• _YOUR INSTRUCTIONS_
I need every line of the material below that includes the string "solution".

• _SUPPLIED RECORDS_
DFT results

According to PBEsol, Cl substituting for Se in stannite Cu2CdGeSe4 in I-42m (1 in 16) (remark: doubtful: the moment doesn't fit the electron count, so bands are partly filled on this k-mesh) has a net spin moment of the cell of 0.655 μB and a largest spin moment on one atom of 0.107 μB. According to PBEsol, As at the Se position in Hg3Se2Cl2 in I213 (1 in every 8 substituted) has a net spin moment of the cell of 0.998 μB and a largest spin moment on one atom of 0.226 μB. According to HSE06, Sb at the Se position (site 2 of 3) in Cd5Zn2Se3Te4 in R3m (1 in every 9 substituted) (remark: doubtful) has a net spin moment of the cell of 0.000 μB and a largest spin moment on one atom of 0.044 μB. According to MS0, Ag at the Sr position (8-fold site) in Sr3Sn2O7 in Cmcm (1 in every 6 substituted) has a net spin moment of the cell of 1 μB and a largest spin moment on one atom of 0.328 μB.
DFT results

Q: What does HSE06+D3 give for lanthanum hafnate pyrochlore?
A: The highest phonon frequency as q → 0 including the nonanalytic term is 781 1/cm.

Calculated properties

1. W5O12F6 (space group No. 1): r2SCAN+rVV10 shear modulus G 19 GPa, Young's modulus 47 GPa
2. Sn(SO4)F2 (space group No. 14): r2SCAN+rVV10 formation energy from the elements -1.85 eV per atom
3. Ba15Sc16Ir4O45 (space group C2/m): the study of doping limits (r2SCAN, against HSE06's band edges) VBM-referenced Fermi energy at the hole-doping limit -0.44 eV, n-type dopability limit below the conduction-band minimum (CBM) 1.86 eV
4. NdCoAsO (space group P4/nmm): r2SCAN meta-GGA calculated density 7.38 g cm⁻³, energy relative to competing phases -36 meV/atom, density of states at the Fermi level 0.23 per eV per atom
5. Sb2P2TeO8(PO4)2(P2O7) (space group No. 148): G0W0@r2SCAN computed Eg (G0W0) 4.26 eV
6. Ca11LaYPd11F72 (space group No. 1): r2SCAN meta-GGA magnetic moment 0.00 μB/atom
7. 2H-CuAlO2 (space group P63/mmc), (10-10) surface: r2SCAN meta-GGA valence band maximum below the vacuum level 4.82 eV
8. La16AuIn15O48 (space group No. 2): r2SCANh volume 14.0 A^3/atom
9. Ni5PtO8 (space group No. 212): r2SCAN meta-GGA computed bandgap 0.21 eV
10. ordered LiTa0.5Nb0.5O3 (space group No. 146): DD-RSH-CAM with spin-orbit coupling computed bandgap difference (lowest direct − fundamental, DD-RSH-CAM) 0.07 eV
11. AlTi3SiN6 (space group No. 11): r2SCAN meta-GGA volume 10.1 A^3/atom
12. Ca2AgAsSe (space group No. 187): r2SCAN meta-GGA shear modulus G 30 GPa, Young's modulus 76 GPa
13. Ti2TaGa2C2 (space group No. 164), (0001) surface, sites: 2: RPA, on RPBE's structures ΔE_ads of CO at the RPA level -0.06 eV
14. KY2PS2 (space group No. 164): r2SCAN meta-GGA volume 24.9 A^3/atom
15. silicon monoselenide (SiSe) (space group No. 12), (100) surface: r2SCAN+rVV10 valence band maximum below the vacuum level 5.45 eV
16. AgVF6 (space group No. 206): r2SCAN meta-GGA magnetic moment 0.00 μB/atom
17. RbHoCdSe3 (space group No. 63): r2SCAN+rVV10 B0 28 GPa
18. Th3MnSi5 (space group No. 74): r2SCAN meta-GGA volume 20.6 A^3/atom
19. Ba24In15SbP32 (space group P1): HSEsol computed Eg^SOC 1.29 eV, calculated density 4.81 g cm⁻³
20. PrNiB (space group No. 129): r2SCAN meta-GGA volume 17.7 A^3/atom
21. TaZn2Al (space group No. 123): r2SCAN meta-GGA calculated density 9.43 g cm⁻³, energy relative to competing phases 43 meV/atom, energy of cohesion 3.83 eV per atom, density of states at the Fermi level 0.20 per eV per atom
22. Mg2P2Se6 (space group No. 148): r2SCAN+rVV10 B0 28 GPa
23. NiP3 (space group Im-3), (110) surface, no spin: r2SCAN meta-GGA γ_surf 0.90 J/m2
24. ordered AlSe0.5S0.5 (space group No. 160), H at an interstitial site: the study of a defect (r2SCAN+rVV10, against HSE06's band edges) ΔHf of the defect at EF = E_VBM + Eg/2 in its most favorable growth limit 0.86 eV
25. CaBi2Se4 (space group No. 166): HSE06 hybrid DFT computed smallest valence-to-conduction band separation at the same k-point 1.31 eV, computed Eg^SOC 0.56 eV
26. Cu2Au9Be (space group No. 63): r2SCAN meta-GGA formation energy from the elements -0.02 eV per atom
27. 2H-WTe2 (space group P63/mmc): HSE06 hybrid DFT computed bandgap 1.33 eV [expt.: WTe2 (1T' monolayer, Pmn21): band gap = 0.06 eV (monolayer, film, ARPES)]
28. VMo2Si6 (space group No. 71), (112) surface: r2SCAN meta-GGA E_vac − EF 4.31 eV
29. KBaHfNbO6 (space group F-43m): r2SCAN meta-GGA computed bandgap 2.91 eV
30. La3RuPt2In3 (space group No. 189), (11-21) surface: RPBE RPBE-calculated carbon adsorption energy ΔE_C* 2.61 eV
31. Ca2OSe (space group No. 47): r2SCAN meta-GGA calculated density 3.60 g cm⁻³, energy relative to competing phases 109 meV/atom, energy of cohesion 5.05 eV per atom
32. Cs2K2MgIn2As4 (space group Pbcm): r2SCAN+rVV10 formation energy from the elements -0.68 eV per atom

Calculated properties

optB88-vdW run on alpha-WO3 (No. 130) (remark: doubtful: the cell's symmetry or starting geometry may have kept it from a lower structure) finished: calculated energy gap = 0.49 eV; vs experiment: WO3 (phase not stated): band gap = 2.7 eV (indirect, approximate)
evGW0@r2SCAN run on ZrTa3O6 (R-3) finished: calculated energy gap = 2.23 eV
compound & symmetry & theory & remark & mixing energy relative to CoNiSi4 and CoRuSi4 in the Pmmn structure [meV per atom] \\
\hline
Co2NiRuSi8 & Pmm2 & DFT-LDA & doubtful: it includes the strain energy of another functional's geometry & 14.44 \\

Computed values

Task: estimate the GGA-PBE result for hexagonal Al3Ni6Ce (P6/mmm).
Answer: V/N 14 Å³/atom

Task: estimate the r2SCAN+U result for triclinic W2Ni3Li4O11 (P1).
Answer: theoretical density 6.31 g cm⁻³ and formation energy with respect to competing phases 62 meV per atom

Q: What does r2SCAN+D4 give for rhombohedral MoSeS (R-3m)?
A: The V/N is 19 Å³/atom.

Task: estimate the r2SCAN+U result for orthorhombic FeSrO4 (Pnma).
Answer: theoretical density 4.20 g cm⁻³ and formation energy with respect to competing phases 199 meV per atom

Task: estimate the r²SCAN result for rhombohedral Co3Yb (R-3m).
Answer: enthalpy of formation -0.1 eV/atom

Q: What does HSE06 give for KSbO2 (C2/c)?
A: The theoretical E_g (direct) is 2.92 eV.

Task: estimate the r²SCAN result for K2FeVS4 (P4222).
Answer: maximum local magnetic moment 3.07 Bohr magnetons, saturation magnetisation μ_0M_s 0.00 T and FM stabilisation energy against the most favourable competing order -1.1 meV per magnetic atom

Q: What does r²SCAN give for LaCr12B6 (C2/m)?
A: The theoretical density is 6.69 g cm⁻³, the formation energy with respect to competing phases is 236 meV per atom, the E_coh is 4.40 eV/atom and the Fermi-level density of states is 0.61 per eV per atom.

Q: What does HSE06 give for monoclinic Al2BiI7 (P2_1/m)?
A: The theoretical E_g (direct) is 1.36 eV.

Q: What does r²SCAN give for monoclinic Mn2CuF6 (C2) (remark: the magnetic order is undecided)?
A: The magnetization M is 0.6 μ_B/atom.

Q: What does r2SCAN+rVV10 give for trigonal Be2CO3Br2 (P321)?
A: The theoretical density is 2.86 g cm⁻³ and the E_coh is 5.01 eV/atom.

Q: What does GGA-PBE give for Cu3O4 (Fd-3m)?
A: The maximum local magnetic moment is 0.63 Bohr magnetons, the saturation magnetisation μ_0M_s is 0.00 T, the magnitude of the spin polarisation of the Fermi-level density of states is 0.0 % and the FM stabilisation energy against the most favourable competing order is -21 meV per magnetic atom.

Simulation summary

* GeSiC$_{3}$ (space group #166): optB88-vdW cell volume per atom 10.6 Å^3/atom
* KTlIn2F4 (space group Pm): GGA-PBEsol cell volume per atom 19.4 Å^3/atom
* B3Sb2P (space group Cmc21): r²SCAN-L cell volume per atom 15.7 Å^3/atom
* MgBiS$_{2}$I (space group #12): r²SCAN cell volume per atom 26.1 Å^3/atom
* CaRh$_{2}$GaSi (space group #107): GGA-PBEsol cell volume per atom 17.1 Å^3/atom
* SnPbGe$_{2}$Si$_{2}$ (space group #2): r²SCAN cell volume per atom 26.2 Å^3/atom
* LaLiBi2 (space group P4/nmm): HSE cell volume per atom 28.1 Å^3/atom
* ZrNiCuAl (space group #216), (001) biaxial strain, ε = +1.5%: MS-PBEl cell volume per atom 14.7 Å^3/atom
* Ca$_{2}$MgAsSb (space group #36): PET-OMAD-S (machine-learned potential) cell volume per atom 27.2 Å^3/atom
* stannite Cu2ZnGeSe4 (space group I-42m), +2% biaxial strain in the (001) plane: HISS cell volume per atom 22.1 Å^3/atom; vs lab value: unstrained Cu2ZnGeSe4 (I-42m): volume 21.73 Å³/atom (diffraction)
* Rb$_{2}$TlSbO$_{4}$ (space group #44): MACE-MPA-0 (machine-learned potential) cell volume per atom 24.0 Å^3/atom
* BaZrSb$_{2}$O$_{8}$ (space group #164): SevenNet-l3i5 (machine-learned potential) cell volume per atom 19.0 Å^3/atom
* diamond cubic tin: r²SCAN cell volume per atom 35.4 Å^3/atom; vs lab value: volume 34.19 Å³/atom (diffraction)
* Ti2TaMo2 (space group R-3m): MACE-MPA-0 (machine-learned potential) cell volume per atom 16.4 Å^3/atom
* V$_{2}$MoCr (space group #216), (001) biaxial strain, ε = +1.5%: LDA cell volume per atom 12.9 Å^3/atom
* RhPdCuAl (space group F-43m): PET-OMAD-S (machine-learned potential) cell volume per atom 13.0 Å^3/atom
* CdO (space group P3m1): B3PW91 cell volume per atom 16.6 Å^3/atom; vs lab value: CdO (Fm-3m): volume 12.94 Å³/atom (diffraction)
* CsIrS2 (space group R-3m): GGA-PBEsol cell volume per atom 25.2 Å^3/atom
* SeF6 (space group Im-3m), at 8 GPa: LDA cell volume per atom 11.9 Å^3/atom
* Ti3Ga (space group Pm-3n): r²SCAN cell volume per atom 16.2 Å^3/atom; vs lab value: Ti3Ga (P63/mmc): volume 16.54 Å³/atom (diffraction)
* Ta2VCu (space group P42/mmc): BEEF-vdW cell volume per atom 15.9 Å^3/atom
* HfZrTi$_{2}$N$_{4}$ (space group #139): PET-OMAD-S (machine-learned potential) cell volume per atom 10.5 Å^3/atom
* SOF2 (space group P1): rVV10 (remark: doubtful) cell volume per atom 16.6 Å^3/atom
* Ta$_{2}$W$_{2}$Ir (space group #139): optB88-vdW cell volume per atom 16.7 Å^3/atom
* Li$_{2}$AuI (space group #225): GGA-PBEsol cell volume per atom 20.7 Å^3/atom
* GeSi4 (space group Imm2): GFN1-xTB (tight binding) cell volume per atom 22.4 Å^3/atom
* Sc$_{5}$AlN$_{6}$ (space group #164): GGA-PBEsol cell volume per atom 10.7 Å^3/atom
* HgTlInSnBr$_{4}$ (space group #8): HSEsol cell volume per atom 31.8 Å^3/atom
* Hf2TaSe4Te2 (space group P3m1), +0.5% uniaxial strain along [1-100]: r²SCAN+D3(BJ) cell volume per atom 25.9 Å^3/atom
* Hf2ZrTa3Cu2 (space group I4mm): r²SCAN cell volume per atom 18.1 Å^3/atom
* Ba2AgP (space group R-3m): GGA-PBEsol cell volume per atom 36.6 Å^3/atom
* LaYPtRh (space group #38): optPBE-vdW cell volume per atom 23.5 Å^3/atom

...

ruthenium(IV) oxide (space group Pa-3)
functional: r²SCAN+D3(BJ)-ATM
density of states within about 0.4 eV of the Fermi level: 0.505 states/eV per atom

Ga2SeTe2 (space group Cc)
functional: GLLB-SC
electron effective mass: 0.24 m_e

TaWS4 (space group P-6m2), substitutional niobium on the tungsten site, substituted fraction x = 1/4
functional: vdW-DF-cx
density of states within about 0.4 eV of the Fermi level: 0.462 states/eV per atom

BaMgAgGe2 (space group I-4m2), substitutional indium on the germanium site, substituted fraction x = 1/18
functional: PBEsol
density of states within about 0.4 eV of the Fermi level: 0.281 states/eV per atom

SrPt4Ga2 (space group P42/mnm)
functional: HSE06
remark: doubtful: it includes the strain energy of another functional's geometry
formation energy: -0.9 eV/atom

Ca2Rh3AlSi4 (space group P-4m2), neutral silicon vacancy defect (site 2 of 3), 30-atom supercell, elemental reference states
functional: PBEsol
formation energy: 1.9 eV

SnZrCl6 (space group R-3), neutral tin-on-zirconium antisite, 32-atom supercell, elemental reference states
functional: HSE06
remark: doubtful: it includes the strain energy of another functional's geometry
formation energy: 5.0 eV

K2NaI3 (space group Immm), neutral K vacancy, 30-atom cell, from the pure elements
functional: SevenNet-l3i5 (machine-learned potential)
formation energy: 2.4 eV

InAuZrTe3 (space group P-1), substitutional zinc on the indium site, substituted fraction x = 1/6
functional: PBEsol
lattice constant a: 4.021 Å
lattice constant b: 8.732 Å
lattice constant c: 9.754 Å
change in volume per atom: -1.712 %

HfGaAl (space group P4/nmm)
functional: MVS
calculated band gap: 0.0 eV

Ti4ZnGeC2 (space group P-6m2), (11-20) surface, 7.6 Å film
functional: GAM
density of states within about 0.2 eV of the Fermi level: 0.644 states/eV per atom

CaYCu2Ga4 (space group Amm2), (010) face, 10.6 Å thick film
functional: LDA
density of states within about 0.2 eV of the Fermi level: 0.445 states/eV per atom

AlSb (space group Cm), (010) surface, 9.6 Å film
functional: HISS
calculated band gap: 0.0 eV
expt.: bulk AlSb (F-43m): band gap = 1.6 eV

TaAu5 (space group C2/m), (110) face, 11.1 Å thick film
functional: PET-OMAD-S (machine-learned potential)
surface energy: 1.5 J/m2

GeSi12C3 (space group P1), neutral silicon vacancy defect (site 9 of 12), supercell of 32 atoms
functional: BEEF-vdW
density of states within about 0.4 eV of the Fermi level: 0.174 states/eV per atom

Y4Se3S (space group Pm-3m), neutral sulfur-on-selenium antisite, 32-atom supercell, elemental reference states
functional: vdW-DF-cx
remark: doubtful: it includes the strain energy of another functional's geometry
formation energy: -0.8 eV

...

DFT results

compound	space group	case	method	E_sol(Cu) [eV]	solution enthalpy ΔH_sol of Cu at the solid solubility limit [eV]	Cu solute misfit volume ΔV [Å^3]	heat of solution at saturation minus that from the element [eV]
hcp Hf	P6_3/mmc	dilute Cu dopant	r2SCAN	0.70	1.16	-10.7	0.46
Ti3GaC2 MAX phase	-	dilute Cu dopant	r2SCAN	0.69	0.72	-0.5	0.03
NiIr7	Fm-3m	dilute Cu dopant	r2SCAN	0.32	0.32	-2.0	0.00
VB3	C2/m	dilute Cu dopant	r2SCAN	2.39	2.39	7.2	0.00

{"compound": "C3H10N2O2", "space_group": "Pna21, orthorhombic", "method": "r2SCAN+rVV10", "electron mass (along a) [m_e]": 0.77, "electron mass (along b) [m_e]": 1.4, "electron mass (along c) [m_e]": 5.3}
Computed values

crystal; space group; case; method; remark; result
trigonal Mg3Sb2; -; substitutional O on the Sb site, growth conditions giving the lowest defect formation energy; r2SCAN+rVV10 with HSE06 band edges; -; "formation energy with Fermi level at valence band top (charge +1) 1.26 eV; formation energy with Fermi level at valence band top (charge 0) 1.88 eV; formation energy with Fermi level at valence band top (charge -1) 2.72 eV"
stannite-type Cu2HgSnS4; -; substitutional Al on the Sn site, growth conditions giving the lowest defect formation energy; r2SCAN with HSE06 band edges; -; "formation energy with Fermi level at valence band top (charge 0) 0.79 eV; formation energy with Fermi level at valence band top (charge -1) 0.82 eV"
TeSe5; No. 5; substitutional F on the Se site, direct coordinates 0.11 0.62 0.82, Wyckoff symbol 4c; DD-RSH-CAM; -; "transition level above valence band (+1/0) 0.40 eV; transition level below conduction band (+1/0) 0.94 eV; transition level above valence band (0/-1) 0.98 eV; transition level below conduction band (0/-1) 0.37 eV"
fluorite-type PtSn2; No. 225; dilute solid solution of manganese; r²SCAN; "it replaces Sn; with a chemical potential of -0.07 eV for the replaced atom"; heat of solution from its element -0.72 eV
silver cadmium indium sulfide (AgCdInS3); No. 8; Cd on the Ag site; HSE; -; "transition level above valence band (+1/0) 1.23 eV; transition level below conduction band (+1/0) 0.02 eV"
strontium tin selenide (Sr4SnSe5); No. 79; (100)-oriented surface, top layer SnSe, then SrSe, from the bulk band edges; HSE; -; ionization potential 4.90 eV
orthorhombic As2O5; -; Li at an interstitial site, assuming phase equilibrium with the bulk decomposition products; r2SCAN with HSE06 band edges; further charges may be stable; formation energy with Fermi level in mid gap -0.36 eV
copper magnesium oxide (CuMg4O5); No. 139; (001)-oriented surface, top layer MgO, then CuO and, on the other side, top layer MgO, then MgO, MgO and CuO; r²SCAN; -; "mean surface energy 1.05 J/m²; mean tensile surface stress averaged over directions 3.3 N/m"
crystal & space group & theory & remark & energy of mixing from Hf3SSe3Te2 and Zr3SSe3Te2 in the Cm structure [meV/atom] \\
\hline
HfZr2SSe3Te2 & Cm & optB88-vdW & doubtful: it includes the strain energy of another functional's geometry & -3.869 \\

• _RESPONSE TO THE TASK_
compound	space group	case	method	E_sol(Cu) [eV]	solution enthalpy ΔH_sol of Cu at the solid solubility limit [eV]	Cu solute misfit volume ΔV [Å^3]	heat of solution at saturation minus that from the element [eV]
fluorite-type PtSn2; No. 225; dilute solid solution of manganese; r²SCAN; "it replaces Sn; with a chemical potential of -0.07 eV for the replaced atom"; heat of solution from its element -0.72 eV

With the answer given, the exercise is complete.